*Tasks to carry out*.
[a] Decide whether each statement agrees with the reading passage on model lookup in Django, answering yes or no and quoting the deciding words: (i) In the Laravel code, a wrong pk leads to a 404 automatically. (ii) The second line of the Django function rarely appears in the asker's code. (iii) The model converters can be made in urls.py and registered once.
[b] From the reading passage on model lookup in Django, list every Python import line that starts with "from", in order of appearance.

START Reading passage

In laravel, it's possible to have access to entire models with type-hinting the parameter with a model class. for example:
routes/web.php
Route::get('posts/{post}', function(\App\Post $post) {
/*
$post is now the model with pk in url and
if the pk is wrong it throws an 404 automatically
*/
});
How is that possible in django? (with functions as view)
def posts(request, post_id):
post = get_model_or_404(Post, pk=post_id)
# ...
The second line is completely boilerplate and so much repeated in my code.
You can make a custom path converter [Django-doc] for that. We can for example make model path converter:
# app/converters.py
from django.shortcuts import get_object_or_404
from django.urls.converters import IntConverter
class ModelConverter(IntConverter):
model = None
def to_python(self, value):
return get_object_or_404(self.model, pk=super().to_python(value))
def to_url(self, value):
if instanceof(value, int):
return str(value)
return str(value.pk)
def model_converter(model):
class Converter(ModelConverter):
model = model
return Converter
Then in your urls.py you can make model converters and register these once:
# app/urls.py
from app.converters import model_converter
from app import views
from app.models import Post
from django.urls import path, register_converter
register_converter(model_converter(Post), 'post')
urlpatterns = [
path('posts/<post:post>', views.post, name='post'),
# …
]
Then in the view, you obtain the Post object (given a post for that primary key exists) through the post parameter:
app/views.py
def post(request, post):
# post is here a Post object
# …
In your template, you can then just pass the Post object in the {% url … %} template tag, so:
<a href="{% url 'post' mypostobject %}">
Related
I'd like to have a DetailView respond with an image file that is saved to the model/object.

END Reading passage
START Collected data

model.", "At a charge of −1, it has 6 Te at 3.06 to 3.22 Å, where Sb had 6 Te at 2.99 to 3.17 Å.", "In DD-RSH-CAM some of the charge is in a band at a charge of 0, so that state is left out.", "The defect's own relaxation in DD-RSH-CAM gained 0.01 eV at −1.", "These further numbers aren't settled. A state at a charge of 0 isn't counted, since some of the charge is in a band. If it is counted, then by DD-RSH-CAM's own states, at 0 and −1, (0/−1) lies 0.16 eV inside the valence band. The energy of so spread a hole depends on the cell. At its one k-point, the perfect crystal's highest filled level lies 0.30 eV below the valence-band top, and the hole gains up to 0.05 eV by exchange with itself.", "A shallow level's depth isn't the hybrid's own, since the model takes the mass and permittivity that the study in r²SCAN used."]}, "run_times": ["HSE06 single point, with a search for lower states, in our DFT code (50 atoms): 193 s on 8 vCPUs (AMD EPYC).", "HSE06 relaxation, with a search for lower states, in our DFT code, 3 runs (50 atoms): 161 to 1,247 s each on 8 vCPUs (AMD EPYC, Intel Xeon).", "HSE06 band edges of the host in our DFT code (5 atoms): 8 s on 16 vCPUs (AMD EPYC).", "DD-RSH-CAM single point, with a search for lower states, in our DFT code (50 atoms): 222 s on 8 vCPUs (AMD EPYC).", "DD-RSH-CAM relaxation, with a search for lower states, in our DFT code, 3 runs (50 atoms): 157 to 796 s each on 8 vCPUs (AMD EPYC, Intel Xeon).", "DD-RSH-CAM band edges of the host in our DFT code (5 atoms): 7 s on 16 vCPUs (AMD EPYC).", "HSE06 single point of a reference in our DFT code, 2 runs (2 atoms): 12 to 18 s each on 8 vCPUs (AMD EPYC).", "r²SCAN+rVV10 single point, with a search for lower states, in our DFT code, 2 runs (50 atoms): 55 to 56 s each on 8 vCPUs (AMD EPYC, Intel Xeon).", "r²SCAN+rVV10 single point of a reference in our DFT code, 2 runs (2 atoms): 5 to 8 s each on 8 vCPUs (AMD EPYC, Intel Xeon)."]}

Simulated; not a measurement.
{"formula": "Y4Te3Se2S2", "space_group": "C2/m", "property": "band gap under pressure", "method": {"name": "r²SCAN+rVV10, from cells of slightly less and more volume with the shape and atoms relaxed, at 0 K", "program": "dft", "known_error": "In our tests of r²SCAN on nine mostly stiff crystals without moments, the gap's dE/d ln V was on average 1.0 eV from the measured one and its dE/dP 7 meV per GPa, though a soft crystal's error per GPa can be many times that."}, "notes": ["The slopes leave out spin–orbit coupling, which can change them.", "The remaining notes are on the crystal's structure and ground state.", "The gap in r²SCAN+rVV10 is typically 20 to 30% too narrow, by our tests."], "caution": "Some of these results are doubtful; see the notes after them.", "structure": {"cell": {"a": 6.864, "b": 13.905, "c": 6.795, "beta": 104.4}, "sites": [["Y", "8j", 0.2355, 0.3406, 0.7526], ["Te", "2a", 0, 0, 0], ["Te", "4i", 0.3761, 0, 0.6346], ["Se", "4h", 0, 0.2037, 0.5], ["S", "4g", 0, 0.2817, 0]], "relaxed_in": "r²SCAN+rVV10", "starting_structure": "a calculated one, made by putting other elements into a structure from the Materials Project or the Crystallography Open Database and relaxing it with the learned potential PET-OMat"}, "values": {"gap_slope_with_pressure_meV_per_GPa": null, "gap_slope_with_log_volume_eV": null, "least_direct_gap_slope_with_log_volume_eV": 1.65, "hydrostatic_bulk_modulus_GPa": 52.9}, "ground_state": {"method": "r²SCAN+rVV10", "program": "dft", "energy_above_hull_meV_per_atom": 13, "band_gap_eV": 1.62, "band_gap_with_spin_orbit_eV": 1.55, "magnetic_order": "none"}, "notes_on_the_results": {"notes": ["With 2% less and more volume (steps of 0.02 in ln V), and the shape and atoms relaxed, the pressure changes by +1.10 and −1.01 GPa, which is a bulk modulus of 52.9 GPa. Each 1% of volume changes a by 0.26%, b by 0.35% and c by 0.37%, and the angles too.", "The r²SCAN+rVV10 gap changes by −45 meV when squeezed and by +35 meV when stretched. Those make no single slope. The squeezed side alone gives a dE/d ln V of 2.25 eV and the stretched side 1.73, and neither counts as a result.", "The least direct gap changes by −36 meV when squeezed and by +30 meV when stretched, so its dE/d ln V is 1.65 eV and its dE/dP is −31.2 meV per GPa."]}, "run_times": {"this_property": ["r²SCAN+rVV10 relaxation in a fixed cell, 7 runs (11 atoms, 135 k-points): from 9 s (3 steps) to 25 s (4 steps) on 16 vCPUs (AMD EPYC), summing to 2.0 min.", "r²SCAN+rVV10 single point with band energies, 3 runs (11 atoms, 36 k-points): from 8 s (bands at 48 k-points) to 8 s (bands at 43 k-points) on 16 vCPUs (AMD EPYC), summing to 24 s.", "Together these used 39 vCPU-minutes."]}}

END Collected data

*Task responses*.
[a]
(i) Yes: "if the pk is wrong it throws an 404 automatically"
(ii) No: "so much repeated in my code"
(iii) Yes: "in your urls.py you can make model converters and register these once"

[b]
- from django.shortcuts import get_object_or_404
- from django.urls.converters import IntConverter
- from app.converters import model_converter
- from app import views
- from app.models import Post
- from django.urls import path, register_converter